TEXT FOR ANALYSIS >>
I am sharing Erin’s story for several reasons: first, what happened to Erin is unacceptable. No woman should lose her job or be penalized personally or professionally because she speaks up about sexual harassment or improper male conduct; second, there are people and resources who can help and support women as they go through a job crisis or a sexual harassment situation. As more women come forward to report bad behavior from men, it is imperative to seek support, so they don’t have to endure a bad situation alone.
After hearing Erin’s story, I offered to step in to coach her because I am tired of seeing women treated unfairly by men in positions of power. Not only do women have to speak up, but men, like me and others reading this, need to do our part to help stop this epidemic of abuse. If we men, look the other way, make excuses, or justify bad behavior from other men, we are allowing abuse to continue.
When Erin met with me, she felt helpless and thought she had no options but to take what her employer was pressuring her to accept. They offered to pay her only 1-month severance and have her sign an agreement forcing her to never speak about what happened, releasing the company from any wrongdoing and liability. Erin, who is her family’s primary breadwinner, was worried about running out of money, was stressed about finding another job, and was almost ready to give in. She wanted this bad experience to end as quickly as possible.
Just like a management consultant looks at a challenging business problem, I look at a life situation and apply a problem-solving approach. I learned the details of Erin’s situation, jointly defined a successful outcome for her, generated alternative scenarios and analyzed them. What resulted was a plan for her to successfully end this chapter and get proper financial compensation.
Like everyone facing a difficult situation, Erin needed to feel there were people in her corner, rooting for, and supporting her. When I met Erin, she was close to giving in to the pressure from her employer, sign a release, and walk away almost empty handed. I had to tell her: “No, you’re not going to let them win, if you fight this, you will not only feel empowered but be compensated fairly.” Unfortunately, women give up the fight too easily when facing these challenging situations.
Erin’s next steps were finding a lawyer, which she found and because of the support she had she was able to approach the company legally and obtain a 6-month severance payout.

WHAT YOU NEED TO DO >>
Answer these short questions about the text on Erin's dispute with her employer:
(a) How many months of severance did the employer offer to pay at first?
(b) What role did Erin have in her family's finances?
(c) How large a severance payout did she obtain after approaching the company legally?

DATA FOR REVIEW >>
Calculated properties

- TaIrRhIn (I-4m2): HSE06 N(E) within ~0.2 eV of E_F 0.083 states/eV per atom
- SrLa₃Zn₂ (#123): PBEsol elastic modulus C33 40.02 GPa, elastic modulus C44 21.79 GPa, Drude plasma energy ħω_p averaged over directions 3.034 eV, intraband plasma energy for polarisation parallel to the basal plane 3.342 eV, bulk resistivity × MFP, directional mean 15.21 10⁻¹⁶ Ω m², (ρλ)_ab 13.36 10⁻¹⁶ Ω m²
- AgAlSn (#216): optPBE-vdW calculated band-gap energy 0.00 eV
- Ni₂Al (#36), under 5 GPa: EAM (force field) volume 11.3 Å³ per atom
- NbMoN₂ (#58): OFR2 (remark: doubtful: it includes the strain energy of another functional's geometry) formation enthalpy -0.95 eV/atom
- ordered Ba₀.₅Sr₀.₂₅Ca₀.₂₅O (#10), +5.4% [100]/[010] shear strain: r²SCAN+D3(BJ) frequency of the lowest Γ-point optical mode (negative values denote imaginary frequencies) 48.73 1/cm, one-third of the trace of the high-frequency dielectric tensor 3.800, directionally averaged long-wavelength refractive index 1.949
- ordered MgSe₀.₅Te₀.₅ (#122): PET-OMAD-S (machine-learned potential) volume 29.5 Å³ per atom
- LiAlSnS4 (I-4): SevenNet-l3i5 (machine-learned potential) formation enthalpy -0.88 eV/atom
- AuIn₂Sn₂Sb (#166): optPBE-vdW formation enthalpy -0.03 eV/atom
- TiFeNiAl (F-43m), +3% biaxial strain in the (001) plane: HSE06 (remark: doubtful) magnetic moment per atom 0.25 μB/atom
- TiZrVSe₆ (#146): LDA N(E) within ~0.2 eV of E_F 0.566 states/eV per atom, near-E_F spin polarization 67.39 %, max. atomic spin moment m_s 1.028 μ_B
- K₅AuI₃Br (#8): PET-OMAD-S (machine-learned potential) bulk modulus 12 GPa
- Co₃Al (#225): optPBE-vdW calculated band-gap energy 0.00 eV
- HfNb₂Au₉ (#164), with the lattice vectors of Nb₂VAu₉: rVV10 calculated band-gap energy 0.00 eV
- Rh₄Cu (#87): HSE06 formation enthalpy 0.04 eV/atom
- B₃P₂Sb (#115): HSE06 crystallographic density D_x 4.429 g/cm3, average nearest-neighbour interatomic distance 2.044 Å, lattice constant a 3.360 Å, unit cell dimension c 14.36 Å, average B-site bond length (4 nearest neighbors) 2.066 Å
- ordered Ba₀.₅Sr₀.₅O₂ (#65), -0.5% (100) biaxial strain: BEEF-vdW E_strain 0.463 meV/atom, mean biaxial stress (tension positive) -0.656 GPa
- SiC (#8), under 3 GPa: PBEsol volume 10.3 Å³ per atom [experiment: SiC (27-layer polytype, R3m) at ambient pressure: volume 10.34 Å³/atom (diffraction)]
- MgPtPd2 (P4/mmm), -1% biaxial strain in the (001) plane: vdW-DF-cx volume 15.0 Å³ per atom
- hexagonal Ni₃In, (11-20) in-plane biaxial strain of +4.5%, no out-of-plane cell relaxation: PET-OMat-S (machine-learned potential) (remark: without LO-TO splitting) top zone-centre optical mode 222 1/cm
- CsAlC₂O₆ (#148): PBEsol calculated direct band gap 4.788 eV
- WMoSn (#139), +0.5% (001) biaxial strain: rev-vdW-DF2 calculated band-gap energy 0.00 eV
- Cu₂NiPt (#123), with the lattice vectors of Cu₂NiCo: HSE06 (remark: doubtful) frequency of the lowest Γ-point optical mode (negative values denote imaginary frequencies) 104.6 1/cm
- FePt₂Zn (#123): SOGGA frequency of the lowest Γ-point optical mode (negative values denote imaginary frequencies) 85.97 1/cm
* * *
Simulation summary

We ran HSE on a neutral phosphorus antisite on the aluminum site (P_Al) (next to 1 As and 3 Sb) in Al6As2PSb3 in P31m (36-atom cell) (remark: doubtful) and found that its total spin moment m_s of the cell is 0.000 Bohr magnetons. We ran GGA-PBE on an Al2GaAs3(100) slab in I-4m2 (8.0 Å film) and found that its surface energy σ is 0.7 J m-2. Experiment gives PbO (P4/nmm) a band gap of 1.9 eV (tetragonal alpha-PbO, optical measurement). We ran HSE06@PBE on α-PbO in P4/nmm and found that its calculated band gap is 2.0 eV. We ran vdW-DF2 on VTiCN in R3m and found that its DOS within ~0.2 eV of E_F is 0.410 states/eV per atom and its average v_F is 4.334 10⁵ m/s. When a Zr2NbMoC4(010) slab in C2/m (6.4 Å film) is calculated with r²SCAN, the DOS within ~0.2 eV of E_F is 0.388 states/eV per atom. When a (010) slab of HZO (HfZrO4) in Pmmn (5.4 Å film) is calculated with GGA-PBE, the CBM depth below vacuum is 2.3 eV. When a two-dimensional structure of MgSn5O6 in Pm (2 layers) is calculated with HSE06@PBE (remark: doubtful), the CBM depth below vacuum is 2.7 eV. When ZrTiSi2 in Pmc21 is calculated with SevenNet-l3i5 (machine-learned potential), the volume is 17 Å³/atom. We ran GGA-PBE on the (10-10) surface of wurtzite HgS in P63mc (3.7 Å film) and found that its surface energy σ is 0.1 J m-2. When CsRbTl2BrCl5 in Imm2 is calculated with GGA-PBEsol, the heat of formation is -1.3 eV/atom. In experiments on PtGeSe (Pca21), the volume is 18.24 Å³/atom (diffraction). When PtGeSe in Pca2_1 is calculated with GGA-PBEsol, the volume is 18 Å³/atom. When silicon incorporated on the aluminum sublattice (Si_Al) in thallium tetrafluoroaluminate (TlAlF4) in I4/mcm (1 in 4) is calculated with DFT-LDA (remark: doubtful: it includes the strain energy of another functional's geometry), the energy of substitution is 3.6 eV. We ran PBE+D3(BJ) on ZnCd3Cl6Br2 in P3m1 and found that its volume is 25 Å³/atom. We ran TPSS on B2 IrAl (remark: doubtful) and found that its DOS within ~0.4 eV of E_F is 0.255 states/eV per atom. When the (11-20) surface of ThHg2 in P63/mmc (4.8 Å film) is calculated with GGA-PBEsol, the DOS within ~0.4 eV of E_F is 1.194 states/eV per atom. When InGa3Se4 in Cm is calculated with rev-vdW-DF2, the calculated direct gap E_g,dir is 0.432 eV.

PROBLEM SOLUTION >>
(a) Only 1 month.
(b) She was her family's primary breadwinner.
(c) A 6-month severance payout.